To do:
Each line from the start of the data below through the one containing "[WC] CHgSeSi, two-dimensional" must be reproduced exactly.

Information:
[DFT-HSE06] AlN (space group F-43m): calculated band-gap energy = 4.6 eV; vs experimental value: band gap = 5.34 eV (zincblende)
[DFT (LDA)] AlAs2B3P2 (space group R3m), neutral aluminum-on-arsenic antisite (Al_{As}) (3-fold site), 32-atom host supercell, chemical potentials taken from the elemental phases: E_form = 2.2 eV
[DFT-r2SCAN] MnMoO4 (space group P2/c), neutral molybdenum vacancy (V_{Mo}), 24-atom supercell (remark: not the ground state): mean outward NN displacement Δr around the defect = 0.050 Å, maximum host-atom displacement Δr_max = 0.304 Å
[DFT-r2SCAN] Os (space group P63/mmc), (11-20) surface, 12.4 Å film: specific surface energy = 4.5 J m-2
[revPBE] B2 CdSr: V/N = 35 Å³/atom; vs experimental value: volume = 32.07 Å³/atom (diffraction)
[DFT (LDA)] BiSSb3Se5 (space group Pm) (remark: doubtful: it includes the strain energy of another functional's geometry): enthalpy of mixing ΔH_mix from the Cm end members BiSb3Se6 and BiSb3S6 = 7.983 meV per atom
[DFT-PBEsol] AlInN5Sc3 (space group I4mm): lattice constant a = 3.145 Å, cell parameter along the c axis = 22.21 Å
[DFT-PBEsol] Al2NiRu (space group P4/mmm), neutral ruthenium vacancy (V_{Ru}), (001) biaxial strain ε = -3%, 32-atom cell, relative to the pure elements: E_form = 1.8 eV
[WC] CHgSeSi, two-dimensional (2D) nanosheet, at an in-plane biaxial strain of +1.5%: N(E) within ~0.4 eV of EF = 0.354 states/eV per atom
[DFT-PBE] Sn3Ge5 (space group P3m1), P substituting for Ge (site 2 of 5), 20% P: calculated occupied-unoccupied gap = 0.000 eV
[LAK] Hg2STe (space group R3m): N(E) within ~0.4 eV of EF = 0.058 states/eV per atom
[WC] TiW4 (space group C2/m), (100) surface, 12.9 Å film: N(E) within ~0.2 eV of EF = 0.702 states/eV per atom
[DFT (LDA)] NbO4Zr (space group P-4m2): lattice constant a = 3.517 Å, cell parameter along the c axis = 4.992 Å
[DFT-PBEsol] GeN4Si2 (space group Pm), carbon at the nitrogen position (C_{N}) (site 3 of 8), substituted fraction x = 1/16: substitutional energy = 3.5 eV
[PET-OMAD-S (machine-learned potential)] Pd4Se3Te5 (space group R3): V/N = 22 Å³/atom
[DFT-r2SCAN] Au3Cu3Ni2 (space group P2/m): V/N = 14 Å³/atom
[DFT-PBE] AlGaPSb (space group R3m), neutral gallium-on-aluminum antisite (Ga_{Al}), 28-atom host supercell, chemical potentials taken from the elemental phases: E_form = 0.3 eV
[DFT-PBE] In2LaN3 (space group P-3m1), neutral nitrogen interstitial (N_{i}), 24-atom host supercell, chemical potentials taken from the elemental phases (remark: doubtful: it includes the strain energy of another functional's geometry): E_form = 2.8 eV
[DFT (LDA)] Re3MoO12 (space group Cmmm): N(E) within ~0.4 eV of EF = 0.194 states/eV per atom
[revPBE+D3] β-Si3N4 (space group P63/m), S substituting for N (site 1 of 2), 1 in 24: M_tot per cell = 1 Bohr magnetons, maximum local spin moment = 0.160 Bohr magnetons
[DFT (LDA)] Al2GaInO6(10-10) surface (space group P-3m1), d_slab = 5.4 Å: calculated direct band gap = 1.759 eV
[PBE+D2] B3P2Sb (space group P3m1): calculated direct band gap = 1.488 eV
[DFT-PBEsol] LaCoSi (space group P4/nmm): magnetization M = 0.1 μB/atom
[SevenNet-l3i5 (machine-learned potential)] Ga6NbTa (space group C2/m), neutral gallium vacancy (V_{Ga}) (next to 8 Ga, 1 Nb and 3 Ta), 24-atom host supercell, chemical potentials taken from the elemental phases: E_form = 1.1 eV
[DFT-PBEsol] Be4NiSi (space group F-43m), neutral beryllium-on-silicon antisite (Be_{Si}), 24-atom supercell: mean outward NN displacement Δr around the defect = -0.011 Å, maximum host-atom displacement Δr_max = 0.024 Å
[PET-OMat-S (machine-learned potential)] wurtzite AlP (space group P63mc): elastic stiffness coefficient c44 = 39.20 GPa
[PBE+D3(BJ)] MoS4Ta (space group P-6m2), iodine at the sulfur position (I_{S}) (next to 3 Ta), substituted fraction x = 1/16: N(E) within ~0.4 eV of EF = 0.252 states/eV per atom
[DFT-r2SCAN] Cs2FI (space group P4/mbm), Te substituting for I, 1 in 8: lattice constant a = 8.917 Å, cell parameter along the c axis = 4.181 Å, mean dopant–neighbour distance over the 14 closest atoms = 4.176 Å, atomic volume change ΔΩ/Ω0 = 0.478 %
[DFT-HSE06] M'-type O4TaY, neutral yttrium-on-tantalum antisite (Y_{Ta}), 24-atom supercell: calculated width of the largest electronic gap close to EF = 3.553 eV, calculated occupied-unoccupied gap = 1.947 eV, M_tot per cell = 2 Bohr magnetons, maximum local spin moment = 0.580 Bohr magnetons; vs experimental value: O4TaY (P2/c): optical gap = 5.1 eV (at an unstated temperature, from absorption and luminescence, on a powder)
[PBE0@PBE] CsLiO4S (space group P63), neutral oxygen interstitial (O_{i}), 28-atom supercell: calculated width of the largest electronic gap close to EF = 6.882 eV, calculated occupied-unoccupied gap = 6.882 eV
[PBE0@PBE] CdTe (space group P3m1): calculated width of the largest electronic gap close to EF = 2.327 eV, calculated occupied-unoccupied gap = 2.327 eV; vs experimental value: CdTe (zincblende, F-43m): band gap = 1.4 eV
[DFT-PBEsol] alpha-CsI3Sn (space group Pm-3m): formation enthalpy = -1.1 eV atom⁻¹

Answer below:
[DFT-HSE06] AlN (space group F-43m): calculated band-gap energy = 4.6 eV; vs experimental value: band gap = 5.34 eV (zincblende)
[DFT (LDA)] AlAs2B3P2 (space group R3m), neutral aluminum-on-arsenic antisite (Al_{As}) (3-fold site), 32-atom host supercell, chemical potentials taken from the elemental phases: E_form = 2.2 eV
[DFT-r2SCAN] MnMoO4 (space group P2/c), neutral molybdenum vacancy (V_{Mo}), 24-atom supercell (remark: not the ground state): mean outward NN displacement Δr around the defect = 0.050 Å, maximum host-atom displacement Δr_max = 0.304 Å
[DFT-r2SCAN] Os (space group P63/mmc), (11-20) surface, 12.4 Å film: specific surface energy = 4.5 J m-2
[revPBE] B2 CdSr: V/N = 35 Å³/atom; vs experimental value: volume = 32.07 Å³/atom (diffraction)
[DFT (LDA)] BiSSb3Se5 (space group Pm) (remark: doubtful: it includes the strain energy of another functional's geometry): enthalpy of mixing ΔH_mix from the Cm end members BiSb3Se6 and BiSb3S6 = 7.983 meV per atom
[DFT-PBEsol] AlInN5Sc3 (space group I4mm): lattice constant a = 3.145 Å, cell parameter along the c axis = 22.21 Å
[DFT-PBEsol] Al2NiRu (space group P4/mmm), neutral ruthenium vacancy (V_{Ru}), (001) biaxial strain ε = -3%, 32-atom cell, relative to the pure elements: E_form = 1.8 eV
[WC] CHgSeSi, two-dimensional (2D) nanosheet, at an in-plane biaxial strain of +1.5%: N(E) within ~0.4 eV of EF = 0.354 states/eV per atom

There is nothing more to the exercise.